MarTech and Other Productive Distractions


Well, I’m glad we’ve at least put a name to it.

“MarTech,” a neat mashup of marketing and technology, is the term people are now using to signify the technology stack related to your marketing efforts. It’s jargonized, sure, but it’s also probably overdue, seeing that MarTech has become a reliable and predictable span of about 30% of the marketing budget according to some reports.

Before the phrase MarTech hit the vernacular, the dividing line was simply the haves and the have-nots: those who used advanced technology and those who struggled to keep up without it.

But now the world has changed to a place where it’s a matter of what stack you use – not simply if you use a stack at all. With that in mind, the bigger problem is how we’re framing Martech and its role in our operations. To that, I have a few points I’d like to establish in the conversation going forward.

Technology is a Necessity

I don’t think technology in marketing is an optional item any longer. Every organization must embrace some level of marketing technology or fall so critically behind as to make utter failure inevitable. There are still many organizations that don’t embrace marketing technology (passing on even tools as standard as a CRM), yet still somehow struggle through – although they do it gasping for relevance.

But here is the common problem with technology: it has something of a placebo effect on our actual operations. Another way of saying this is that sometimes people purchase or implement a technology thinking that it will solve their problems. They simply “check the box” on having a solution in place.

This is futile.

○ ○ ○

_REQUIRED WORK_. According to the MarTech piece, about what share of the marketing budget does MarTech take up?

_DATA_.

○ ○ ○

"Si", "Co", "Co", "Co", "Co", "Co", "Sn", "Co", "Co", "Sn", "Sn", "Sn", "Sn", "Sn", "Sn", "Sn", "Sn", "Sn", "Sn", "Sn", "Co", "Co", "Co", "Co", "Co", "Co", "Sn", "Sn", "Sn", "Sn", "Sn", "Sn", "Sn", "Sn", "Sn", "Sn", "Sn", "Sn", "Co", "Co", "Co", "Co", "Co", "Co", "Sn", "Sn", "Sn"], "cartesian_positions_angstrom": [[1.525, 3.922, -14.501], [-3.678, 5.292, -14.451], [-8.019, 9.598, -14.443], [-1.419, 3.107, -14.365], [-6.723, 4.463, -14.304], [-8.874, 6.519, -14.173], [-5.868, 7.37, -12.717], [-0.523, 6.426, -12.679], [0.966, 1.177, -12.578], [-3.116, 6.587, -12.413], [-8.362, 8.316, -12.322], [-0.094, 3.71, -12.206], [-5.434, 4.884, -11.934], [-2.369, 4.508, -11.889], [2.22, 4.189, -11.898], [-5.595, 9.704, -11.489], [-3.751, 8.428, -11.147], [-2.224, 2.391, -11.229], [-8.002, 10.281, -11.036], [-7.93, 7.169, -10.426], [0.039, 2.482, -10.271], [-10.121, 7.953, -10.121], [-3.869, 6.031, -10.287], [-0.004, 5.056, -10.104], [-5.728, 7.636, -9.886], [-6.062, 5.398, -9.623], [-6.235, 9.787, -9.259], [-9.564, 9.916, -9.139], [-1.885, 2.004, -8.986], [-1.981, 5.731, -8.884], [-9.808, 7.826, -7.7], [-5.854, 3.908, -7.703], [2.023, 3.925, -7.623], [-5.86, 7.942, -7.631], [-2.003, 3.848, -7.482], [0.037, 0.002, -6.231], [-3.885, 7.848, -6.268], [-7.843, 7.83, -6.293], [0.034, 3.908, -6.235], [-3.971, 3.924, -6.204], [0.0, 1.96, -4.852], [-7.841, 5.881, -4.852], [-7.841, 9.802, -4.852], [0.0, 5.881, -4.852], [-3.921, 5.881, -4.852], [-5.881, 9.802, -3.465], [-1.96, 5.881, -3.465], [-5.881, 5.881, -3.465], [1.96, 1.96, -3.465], [-1.96, 1.96, -3.465], [-9.802, 7.841, -2.079], [-5.881, 3.921, -2.079], [-5.881, 7.841, -2.079], [1.96, 3.921, -2.079], [-1.96, 3.921, -2.079], [-3.921, 7.841, -0.693], [0.0, 3.921, -0.693], [-3.921, 3.921, -0.693], [-7.841, 7.841, -0.693], [0.0, 0.0, -0.693], [-7.841, 5.881, 0.693], [0.0, 5.881, 0.693], [-3.921, 5.881, 0.693], [-7.841, 9.802, 0.693], [0.0, 1.96, 0.693], [-1.96, 5.881, 2.079], [1.96, 1.96, 2.079], [-1.96, 1.96, 2.079], [-5.881, 5.881, 2.079], [-5.881, 9.802, 2.079], [-5.881, 3.921, 3.465], [1.96, 3.921, 3.465], [-1.96, 3.921, 3.465], [-5.881, 7.841, 3.465], [-9.802, 7.841, 3.465], [0.0, 3.921, 4.852], [-7.841, 7.841, 4.852], [0.0, 0.0, 4.852], [-3.921, 3.921, 4.852], [-3.921, 7.841, 4.852], [0.008, 5.88, 6.222], [-7.825, 9.793, 6.261], [0.056, 1.952, 6.234], [-3.962, 5.892, 6.233], [-7.882, 5.878, 6.26], [-1.981, 5.942, 7.566], [-1.919, 1.904, 7.564], [-5.928, 5.906, 7.642], [-9.762, 9.75, 7.677], [-5.9, 9.786, 7.715], [-1.952, 3.926, 8.803], [2.062, 3.894, 9.018], [-5.944, 3.956, 9.022], [-5.977, 7.811, 9.119], [-9.774, 7.809, 9.156], [-0.02, 3.924, 10.161], [-3.854, 3.932, 10.204], [-3.996, 7.856, 10.471], [-7.809, 11.684, 10.586], [-7.874, 7.772, 10.683], [0.072, 5.869, 11.474], [0.04, 2.085, 11.65], [-3.868, 5.808, 11.679], [-8.237, 5.731, 12.1], [-7.617, 9.732, 12.176], [-1.801, 6.4, 12.83], [1.827, 2.943, 12.964], [-1.972, 1.952, 12.95], [-5.558, 4.962, 13.088], [-5.984, 9.727, 13.884], [-8.426, 7.456, 14.206], [-3.426, 5.558, 14.207], [-0.007, 2.432, 14.27], [-7.375, 5.474, 14.282], [-8.705, 9.624, 14.413], [1.981, 4.404, 14.582], [-5.444, 7.236, 14.627], [-5.12, 3.553, 14.66], [-2.584, 3.158, 14.688], [-11.119, 7.878, 14.866], [-0.622, 4.946, 14.915], [-2.808, 7.387, 16.499], [1.522, 2.942, 16.552], [-4.856, 9.721, 16.537], [-3.695, 4.414, 16.593], [-1.455, 2.057, 16.609], [-7.866, 8.795, 16.678], [-10.982, 7.839, 17.909], [-5.744, 6.624, 17.864], [-0.629, 5.185, 17.936], [0.067, 2.561, 18.689], [-6.33, 9.202, 18.685], [-5.182, 3.978, 18.731], [2.018, 4.527, 18.747], [-8.366, 7.258, 18.734], [-3.177, 5.909, 18.669], [-2.566, 3.249, 19.415], [-9.076, 9.825, 19.408], [-3.789, 8.547, 19.384], [0.491, 4.123, 20.884], [-9.902, 6.816, 20.886], [-4.706, 5.464, 20.874], [-0.342, 1.097, 20.888], [-6.855, 7.657, 20.883], [-1.664, 6.325, 20.88], [-9.044, 9.821, 22.381], [-3.818, 8.485, 22.325], [-2.539, 3.286, 22.392], [2.0, 4.638, 23.015], [-8.336, 7.2, 23.153], [-3.186, 5.839, 23.015], [0.095, 2.596, 23.106], [-6.452, 9.225, 22.957], [-5.143, 3.942, 23.148], [-0.592, 5.241, 23.815], [-11.018, 7.884, 23.869], [-5.761, 6.522, 23.846]]}}, {"contact_face": "(001)", "contact_strains_percent": [-1.7, -1.8], "area_angstrom2": 76.9, "formula": "Co22Ge50Si45Sn48", "electron_barrier_eV": 1.0, "hole_barrier_eV": 0.04, "interface_energy_J_per_m2": 0.66, "rough_electron_barriers_at_the_semiconductors_upper_and_lower_faces_from_the_field_in_its_middle_eV": [1.05, 0.95], "k_mesh": [4, 4, 1], "largest_force_eV_per_angstrom": 0.052, "relaxation_settled": true, "thickest_mixed_layer_angstrom": 0.4, "contact_atoms": 70, "contact_atoms_over_3.6_angstrom_from_the_semiconductors": 52, "structure_from_the_learned_potential": {"lattice_angstrom": [[3.921, 7.841, 0.0], [-7.841, 3.921, 0.0], [-3.312, -1.448, 43.923]], "species": ["Sn", "Sn", "Sn", "Sn", "Sn", "Sn", "Sn", "Sn", "Co", "Co", "Co", "Co", "Sn", "Sn", "Sn", "Sn", "Sn", "Sn", "Sn", "Sn", "Ge", "Co", "Ge", "Ge", "Ge", "Ge", "Si", "Si", "Si", "Si", "Si", "Ge", "Ge", "Ge", "Ge", "Ge", "Si", "Si", "Si", "Si", "Si", "Ge", "Ge", "Ge", "Ge", "Ge", "Si", "Si", "Si", "Si", "Si", "Ge", "Ge", "Ge", "Ge", "Ge", "Si", "Si", "Si", "Si", "Si", "Ge", "Ge", "Ge", "Ge", "Ge", "Si", "Si", "Si", "Si", "Si", "Ge", "Ge", "Ge", "Ge", "Ge", "Si", "Si", "Si", "Si", "Si", "Ge", "Ge", "Ge", "Ge", "Ge", "Si", "Si", "Si", "Si", "Si", "Ge", "Ge", "Ge", "Ge", "Ge", "Si", "Si", "Si", "Si", "Si", "Ge", "Ge", "Ge", "Ge", "Ge", "Si", "Si", "Si", "Si", "Si", "Ge", "Ge", "Ge", "Ge", "Co", "Ge", "Sn", "Sn", "Sn", "Sn", "Sn", "Sn", "Sn", "Sn", "Co", "Co", "Co", "Co", "Sn", "Sn", "Sn", "Sn", "Sn", "Sn", "Sn", "Sn", "Co", "Co", "Co",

○ ○ ○

_SOLUTION FOR THIS TASK_. About 30%, according to some reports.